Learn how Model Context Protocol (MCP) enables agentic AI in your enterprise, and how customer service, supply chain management, and software development are deploying agentic AI across their operations.
Artificial intelligence is rapidly shifting from passive assistants to autonomous, proactive systems that can take action, reason over context and complete complex tasks – this is agentic AI. Many organisations are currently using AI agents for the purpose of intelligent automation, which uses AI for predefined, rule-based workflows to optimise efficiency. With Agentic AI, agents can adapt and act autonomously. But for these AI agents to work effectively in real-world environments – especially in enterprise settings – they need a way to interact with tools, systems, data and workflows in a structured, interoperable way. That’s where Model Context Protocol (MCP) comes in.
At its core, MCP is a standardised language and protocol that enables AI agents to access, interpret and act on contextual information from external systems – whether that’s a database, enterprise application or finance tool. Fundamentally, it turns large language models into actionable agents rather than static generation engines, bridging the gap between generative AI and real business logic.
How is agentic AI transforming enterprise platforms?
Organisations worldwide are embracing agentic AI not just for automation, but as a strategic shift in how work gets done. Recent surveys show that 96% of enterprises plan to expand use of AI agents in the next year, with half targeting organisation wide deployments across optimisation, security and development functions.
Legacy systems present a notorious integration challenge. Traditional automation struggles with brittle APIs, fragmented data sources and outdated interfaces. MCP provides a unified protocol that normalises context for AI agents, enabling them to:
- Access multiple endpoints (ERP, CRM, finance) through standardised descriptors
- Aggregate context into a continuous, actionable format
- Trigger workflows reliably with guardrails and traceability
Instead of ripping and replacing core systems, enterprises can use MCP-enabled agents to sit alongside legacy applications, unlocking capabilities such as autonomous data retrieval from vector databases for finance apps or real-time operational reporting without custom integration stacks.
How to orchestrate agentic AI for intelligent business operations?
Agentic AI is not one size fits all: its impact varies by function.
Agentic AI in customer service
AI agents are transforming customer support with autonomous handling of routine interactions.
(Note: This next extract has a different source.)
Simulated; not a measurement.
{"series": "Fluorite oxides with 1 La on cation sites, 1 Y on cation sites and 1 anion vacancy, in a cell of 32 formula units, stress-free", "what_changes": "the host", "about": "These values are gathered from the members' own records, and the series may have further members that aren't given here. A pair of members is compared in the methods that have both. The methods disagree on it if two put it in opposite orders, each by more than any stated margin, and it's otherwise too close to tell if one is within that margin. Signs are counted likewise. A percentage is null where the mean size is within the margin. Agreement between methods doesn't show that they're right.", "quantities": [{"quantity": "the monoclinic (P2₁/c) phase's energy over the polar phase's, in meV per formula unit", "methods_and_checks": ["DFT, from structures that the learned potential PET-MAD proposed. Each semilocal functional has its own relaxations, and any other method is a single point on those of r²SCAN+rVV10. The nearest checks against measurements follow, for r²SCAN+rVV10. The tetragonal phase's energy over the monoclinic's at 0 K, against the heats of that change in hot HfO2 and ZrO2: 28% too high on 2 values (mark 30%); the change is 98% off. This missed our marks. Whether the dopants with which one lab found a high remanent polarisation (Y, La, Sr, Ba, Nd, Sm and Er) favour polar over monoclinic HfO2, at 6.25%, more than those with a low one (Al, Ga, In, Mg, Co and Ni): 42 of 42 pairs go the right way. This met our marks. The order within either group wasn't tested. Which way HfO2's phases move with more Y, Sr, Ba, Mg or Ce, against experiment: 5 of 6 go the right way. This met our marks. The wrong one is Mg's."], "members": [{"member": "Hf0.5Zr0.5O2", "r²SCAN+rVV10": -20.4, "r²SCAN": -37.0, "PBEsol": -37.2, "LDA": -24.1, "HSE06": -47.6}, {"member": "ZrO2", "r²SCAN+rVV10": -16.8, "r²SCAN": -32.7, "PBEsol": -34.4, "LDA": -20.6, "HSE06": -44.6}], "agreement": {"margin": 2.0, "all methods": {"on_each_member's_sign": {"agree": 2, "disagree": 0}, "on_each_pair's_order": {"agree": 1, "disagree": 0}}, "r²SCAN against r²SCAN+rVV10": {"on_each_member's_sign": {"agree": 2, "disagree": 0}, "on_each_pair's_order": {"agree": 1, "disagree": 0}, "mean_difference": -16.2, "mean_absolute_difference_as_percent_of_the_mean_size": 87.4, "mean_absolute_difference_in_changes_between_members_as_percent_of_their_mean_size": 19.4}, "PBEsol against r²SCAN+rVV10": {"on_each_member's_sign": {"agree": 2, "disagree": 0}, "on_each_pair's_order": {"agree": 1, "disagree": 0}, "mean_difference": -17.2, "mean_absolute_difference_as_percent_of_the_mean_size": 92.5, "mean_absolute_difference_in_changes_between_members_as_percent_of_their_mean_size": 22.2}, "LDA against r²SCAN+rVV10": {"on_each_member's_sign": {"agree": 2, "disagree": 0}, "on_each_pair's_order": {"agree": 1, "disagree": 0}, "mean_difference": -3.75, "mean_absolute_difference_as_percent_of_the_mean_size": 20.2, "mean_absolute_difference_in_changes_between_members_as_percent_of_their_mean_size": 2.8}, "HSE06 against r²SCAN+rVV10": {"on_each_member's_sign": {"agree": 2, "disagree": 0}, "on_each_pair's_order": {"agree": 1, "disagree": 0}, "mean_difference": -27.5, "mean_absolute_difference_as_percent_of_the_mean_size": 147.8, "mean_absolute_difference_in_changes_between_members_as_percent_of_their_mean_size": 16.7}}}, {"quantity": "the tetragonal (P4₂/nmc) phase's energy over the polar phase's, in meV per formula unit", "methods_and_checks": ["DFT, from structures that the learned potential PET-MAD proposed. Each semilocal functional has its own relaxations, and any other method is a single point on those of r²SCAN+rVV10. The nearest checks against measurements follow, for r²SCAN+rVV10. The tetragonal phase's energy over the monoclinic's at 0 K, against the heats of that change in hot HfO2 and ZrO2: 28% too high on 2 values (mark 30%); the change is 98% off. This missed our marks. Whether the dopants with which one lab found a high remanent polarisation (Y, La, Sr, Ba, Nd, Sm and Er) favour polar over monoclinic HfO2, at 6.25%, more than those with a low one (Al, Ga, In, Mg, Co and Ni): 42 of 42 pairs go the right way. This met our marks. The order within either group wasn't tested. Which way HfO2's phases move with more Y, Sr, Ba, Mg or Ce, against experiment: 5 of 6 go the right way. This met our marks. The wrong one is Mg's."], "members": [{"member": "Hf0.5Zr0.5O2", "note": "Its own record lists a doubt.", "r²SCAN+rVV10": 20.6, "r²SCAN": 21.7, "PBEsol": 17.3, "LDA": 9.5, "HSE06": 18.1}, {"member": "ZrO2", "r²SCAN+rVV10": 2.9, "r²SCAN": 6.8, "PBEsol": 1.9, "LDA": -14.6, "HSE06": 5.9}], "agreement": {"margin": 2.0, "all methods": {"on_each_member's_sign": {"agree": 1, "disagree": 1}, "on_each_pair's_order": {"agree": 1, "disagree": 0}}, "r²SCAN against r²SCAN+rVV10": {"on_each_member's_sign": {"agree": 2, "disagree": 0}, "on_each_pair's_order": {"agree": 1, "disagree": 0}, "mean_difference": 2.5, "mean_absolute_difference_as_percent_of_the_mean_size": 21.3, "mean_absolute_difference_in_changes_between_members_as_percent_of_their_mean_size": 15.8}, "PBEsol against r²SCAN+rVV10": {"on_each_member's_sign": {"agree": 1, "disagree": 0, "too_close_to_tell": 1}, "on_each_pair's_order": {"agree": 1, "disagree": 0}, "mean_difference": -2.15, "mean_absolute_difference_as_percent_of_the_mean_size": 18.3, "mean_absolute_difference_in_changes_between_members_as_percent_of_their_mean_size": 13.0}, "LDA against r²SCAN+rVV10": {"on_each_member's_sign": {"agree": 1, "disagree": 1}, "on_each_pair's_order": {"agree": 1, "disagree": 0}, "mean_difference": -14.3, "mean_absolute_difference_as_percent_of_the_mean_size": 121.7, "mean_absolute_difference_in_changes_between_members_as_percent_of_their_mean_size": 36.2}, "HSE06 against r²SCAN+rVV10": {"on_each_member's_sign": {"agree": 2, "disagree": 0}, "on_each_pair's_order": {"agree": 1, "disagree": 0}, "mean_difference": 0.25, "mean_absolute_difference_as_percent_of_the_mean_size": 23.4, "mean_absolute_difference_in_changes_between_members_as_percent_of_their_mean_size": 31.1}}}, {"quantity": "the polar phase's gap, in eV", "methods_and_checks": ["DFT, from structures that the learned potential PET-MAD proposed. Each semilocal functional has its own relaxations, and any other method is a single point on those of r²SCAN+rVV10. The gap counts a defect's level. The nearest checks against measurements follow. The HSE06 gap, against a film of Hf0.5Zr0.5O2: 6% too high on 1 value (mark 10%). This met our marks."], "members": [{"member": "Hf0.5Zr0.5O2", "r²SCAN+rVV10": 3.87, "r²SCAN": 3.9, "PBEsol": 3.41, "LDA": 3.39, "HSE06": 4.93}, {"member": "ZrO2", "r²SCAN+rVV10": 3.81, "r²SCAN": 3.84, "PBEsol": 3.36, "LDA": 3.34, "HSE06": 4.86}], "agreement": {"margin": 0.03, "all methods": {"on_each_member's_sign": {"agree": 2, "disagree": 0}, "on_each_pair's_order": {"agree": 1, "disagree": 0}}, "r²SCAN against r²SCAN+rVV10": {"on_each_member's_sign": {"agree": 2, "disagree": 0}, "on_each_pair's_order": {"agree": 1, "disagree": 0}, "mean_difference": 0.03, "mean_absolute_difference_as_percent_of_the_mean_size": 0.8, "mean_absolute_difference_in_changes_between_members_as_percent_of_their_mean_size": 0.0}, "PBEsol against r²SCAN+rVV10": {"on_each_member's_sign": {"agree": 2, "disagree": 0}, "on_each_pair's_order": {"agree": 1, "disagree": 0}, "mean_difference": -0.455, "mean_absolute_difference_as_percent_of_the_mean_size": 11.8, "mean_absolute_difference_in_changes_between_members_as_percent_of_their_mean_size": 16.7}, "LDA against r²SCAN+rVV10": {"on_each_member's_sign": {"agree": 2, "disagree": 0}, "on_each_pair's_order": {"agree": 1, "disagree": 0}, "mean_difference": -0.475, "mean_absolute_difference_as_percent_of_the_mean_size": 12.4, "mean_absolute_difference_in_changes_between_members_as_percent_of_their_mean_size": 16.7}, "HSE06 against r²SCAN+rVV10": {"on_each_member's_sign": {"agree": 2, "disagree": 0}, "on_each_pair's_order": {"agree": 1, "disagree": 0}, "mean_difference": 1.05, "mean_absolute_difference_as_percent_of_the_mean_size": 27.5, "mean_absolute_difference_in_changes_between_members_as_percent_of_their_mean_size": 16.7}}}, {"quantity": "the barrier to uniform reversal by the tetragonal structure, in meV per formula unit", "methods_and_checks": ["DFT, from structures that the learned potential PET-MAD proposed. Each semilocal functional has its own relaxations, and any other method is a single point on those of r²SCAN+rVV10. Barriers have no measured values. The nearest checks against measurements follow, for r²SCAN+rVV10. The steepest slope of a uniform reversal's energy against its polarisation, on the route where it's least,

Industry figures indicate that up to 80% of customer interactions will be managed by AI agents by 2029, offering faster response times and reduced operational cost. In practice, MCP ensures that agents retrieve the right context – e.g., order history or support notes – to deliver personalised responses without human prompts.
Agentic AI in supply chain and logistics
In supply chain environments, autonomous agents boost efficiency by forecasting demand, adjusting inventory levels and managing exceptions in real time. Recent data shows 45% of enterprises have integrated AI agents into supply chain operations, with many reporting cost reductions of 15 % or more. MCP’s protocol layer enables agents to query multiple systems – from logistics TMS to legacy ERP – and orchestrate workflow actions based on live context feeds.
Agentic AI in software development
Software teams are using AI agents to automate code generation, testing, and documentation. Developers report high productivity gains when AI tools can understand project context and interface standards. With MCP’s structured tool definitions, agents can manage code repositories, track dependencies, and integrate changes autonomously — a step beyond simple code completion.
How can organisations integrate AI into legacy systems without replacing them?
Upgrading enterprise systems is rarely simple or affordable. The good news? AI doesn’t require full replacement.
- Endpoint access: Use existing APIs and scripts as MCP wrapped tools, enabling agents to interact with existing systems securely.
- MCP servers as middleware: These servers manage authentication, validation, tool invocation, and context handoff – essentially decoupling AI from fragile backend specifics.
- AIOps and custom tooling: Enable agents to execute maintenance tasks, monitor resources and trigger remediation workflows without human intervention.